→ Text provided:
- Opening Delimiter -
The race for more efficient engines

New technique lays the foundation for greener transport fuels and next-generation engines.    

A shock tube used to model the auto-ignition properties of light naphtha.

A shock tube used to model the auto-ignition properties of light naphtha.

© 2016 KAUST

The search for better engine performance powered by less polluting fuels will benefit from a new modeling technique developed at KAUST1.

Reducing the greenhouse gases released from the production and burning of fuels like diesel and gasoline —significant contributors to climate change—is a huge challenge facing the transportation industry.

Aamir Farooq, KAUST Associate Professor of Mechanical Engineering, and colleagues from the KAUST Clean Combustion Research Center worked with the Fuel Technology Team from Saudi Aramco and used an innovative technique for testing the properties of light naphtha, a fully blended low-octane highly paraffinic fuel. Farooq explained that this technique could open the potential for more advanced engines to run on fuels that release fewer greenhouse gas emissions.
- Closing Delimiter -
→ Problem requirements: According to the text on light naphtha and more efficient engines, which team from Saudi Aramco worked with the KAUST researchers?

→ Dataset section:
- Opening Delimiter -
DFT results

Calculations on a 2D sheet of SnHfSe$_{3}$ (P2$_{1}$/m) (layer number N = 1) with rVV10 yield an energy of cleavage of 0.35 J/m2.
Calculated properties

Cu [Fm-3m], under a constant hydrostatic pressure of 8 GPa, in tension along [100], other stresses relaxed, stress and strain counted from the hydrostatic state by r2SCAN (remark: past the first instability in r2SCAN) -> min. Cu-Cu distance at max. stress (neighbors defined at zero strain) 2.32 angstrom, longest Cu–Cu bond length at peak stress (bonds as defined in the unstrained crystal) 2.96 angstrom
- Closing Delimiter -
→ Response: The Fuel Technology Team